Tie to the runner does not exist.

This, so I've been told more than once. I'd always heard, and maybe this is a sports version of an urban myth, that a tie isn't addressed in the rule book so what's been accepted is that the runner will be called safe because the ball didn't beat him to the base. And that is left entirely up to the umpire to determine.
 
"It ain't nothin' until I say what it was" -- Bill Klem on calling balls and strikes.

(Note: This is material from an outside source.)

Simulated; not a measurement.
{"formula": "Mg4Sb2O9", "space_group": "P-3c1", "property": "point defect", "of": {"defect": "interstitial Mg"}, "method": {"name": "HSE06 supercell at one k-point, with the atoms held where r²SCAN left them after a search in PBEsol, and corrected for its size", "program": "VASP 6.6.1, with our DFT code for the band gap and the permittivities, and pydefect 0.10.1 for the correction"}, "notes": ["Charges from +2 to 0 were calculated, in a supercell of 120 atoms whose images lie 10.3 Å apart. There, at one mean-value k-point, away from Γ, VASP relaxed six defect structures with PBEsol, and then, with r²SCAN, the best at each charge that the defect held. A relaxation stops, often at its first step in the second functional, once it is predicted to gain under 4 meV more in the first or 8 meV in the second, and that gain is counted. One that runs out of steps may have up to 50 meV left. The size correction (after Kumagai and Oba) uses a static permittivity of 8.3 to 11.1 by axis.", "Only its likeliest places were calculated, so a lower one may have been missed. Only the nearest neighbours are listed, so longer bonds may be left out.", "The remaining notes are on the crystal's structure and ground state.", "The gap in r²SCAN is typically 20 to 30% too narrow, by our tests."], "caution": "Some of these results are doubtful; see the notes after them.", "values": {"host_band_gap_eV": 4.82, "stable_charges": [2, 1, 0], "further_charges_may_be_stable": true, "transition_levels": [{"charges": "+2/+1", "above_valence_band_eV": 4.2, "below_conduction_band_eV": 0.63}, {"charges": "+1/0", "above_valence_band_eV": null, "below_conduction_band_eV": null}]}, "structure": {"cell": {"a": 5.169, "c": 13.962}, "sites": [["Mg", "4d", "1/3", "2/3", 0.0175], ["Mg", "4d", "1/3", "2/3", 0.3131], ["Sb", "4c", 0, 0, 0.1441], ["O", "6f", 0.2864, 0, 0.25], ["O", "12g", 0.0288, 0.3525, 0.9144]], "relaxed_in": "r²SCAN", "starting_structure": "a calculated one from the Alexandria database"}, "ground_state": {"method": "r²SCAN", "program": "our DFT code", "energy_above_hull_meV_per_atom": 0, "magnetic_order": "none"}, "notes_on_the_results": {"notes": ["VASP then ran HSE06 on two of the defect's structures and on the perfect cell, with the atoms held. Those are the states that were stable in r²SCAN or might become so, and the hybrid hasn't tested any other charge. The valence-band top is the perfect cell's highest level, moved by r²SCAN's step from its k-point to the true top, and the gap of 4.8 eV is HSE06's by our DFT code. These values leave out spin–orbit coupling, which hardly changes the ground state's gap.", "As the Fermi level rises through the gap, the defect's charge goes from +2 to +1, then 0. (+2/+1) lies 4.20 eV above the valence-band top and 0.63 eV below the conduction-band bottom. (+1/0) isn't settled: at a charge of 0, a further electron may well be held like the one before it, but this method can't show by how much. It isn't known whether the defect can turn negative.", "Counting from the valence-band top, the study from r²SCAN's energies, in the same gap, has (+2/+1) at 3.43 eV; (+1/0) not settled. That study's energy at a charge of +1 isn't plain r²SCAN's, whose self-interaction tends to spread a carrier. The trapped electron's energy is taken from its orbital, as calculated in the same structure without that carrier. Not all of that study's levels are settled.", "At a charge of +2, it has 6 O at 2.04 to 2.07 Å and 2 Mg at 2.44 to 2.48 Å. At a charge of +1, with one unpaired electron and 79% of the atoms' spin on one Sb and three O, it has 6 O at 1.98 to 2.09 Å.", "With self-interaction taken out, the study in r²SCAN traps an electron 1.39 eV from the conduction-band bottom, at a charge of +1. Methods can differ by half an eV or more on such a carrier, even on one structure.", "HSE06 often makes so wide a gap too narrow, by a few tenths of an eV or, in the widest, by over 2 eV, so levels may lie further from one edge or both than is given, and one just inside the true gap may be missed."], "on_the_method": {"known_error": "This sort of defect wasn't checked systematically, but donors' levels deeper than 0.1 eV were 0.3 eV from measured ones on average, and anion vacancies' 0.5 eV."}}, "run_times": {"this_property": ["Our DFT code, HSE06 single point (30 atoms, 36 k-points): 46 s on 16 vCPUs (AMD EPYC).", "Our DFT code, r²SCAN single point with band energies (30 atoms, 72 k-points, bands at 4 k-points): 16 s on 4 vCPUs (AMD EPYC).", "Our DFT code, r²SCAN DFPT Γ-point phonons, permittivity and Born charges with their ground state (30 atoms, 36 k-points, further k-points of its own for the field's response): 64 s on 16 vCPUs (AMD EPYC).", "pydefect, finite-size charge corrections, 12 runs: 2 to 5 s each on 4 vCPUs, summing to 35 s.", "Its runs, timed or not, include those on the perfect crystal, and the semilocal search for the defect's structures."]}}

Same deal here. There CANNOT be a tie, because the umpire will call safe or out, and whether the rule says the throw must beat the runner or vice versa, the ump is enforcing said rule with his judgment. There could only be ties if baseball had a call for ties.
Do runners get more of the really, really close calls, thereby causing this cliche to come into being? I dunno. Have the sabermetric mob get themselves a few billion feet of video and do a study.
 
No, there can't be a tie. Either he's out or safe. But there's a perception that "ties go to the runner." It's probably just something that's become sort of a sports urban legend. But the umpire has to have a definition in his mind to determine what an out is. When I umpired, my interpretation was, "ball must beat the runner." And my thought on a bang-bang play wasn't, "There's a tie, so he's safe." It was, "Ball didn't beat him, so he's safe."

Even if that's not right, at least I had a reason and that was better than most of the coaches in the league. I once had a coach argue with me that the runner on third shouldn't have been allowed to score on a sacrifice fly because the fielder caught it in foul territory and he thought that made it a dead ball.
 
apeman33 said:
No, there can't be a tie. Either he's out or safe. But there's a perception that "ties go to the runner." It's probably just something that's become sort of a sports urban legend. But the umpire has to have a definition in his mind to determine what an out is. When I umpired, my interpretation was, "ball must beat the runner." And my thought on a bang-bang play wasn't, "There's a tie, so he's safe." It was, "Ball didn't beat him, so he's safe."

Even if that's not right, at least I had a reason and that was better than most of the coaches in the league. I once had a coach argue with me that the runner on third shouldn't have been allowed to score on a sacrifice fly because the fielder caught it in foul territory and he thought that made it a dead ball.

I agree with this. I think it's in the same category as the make-up call in basketball.
 
Johnny Dangerously said:
The MLB link quotes an ump as saying ties don't exist, but he says the runner must beat the throw -- not that the throw must beat the runner.

.....and therefore the difference between safe and out.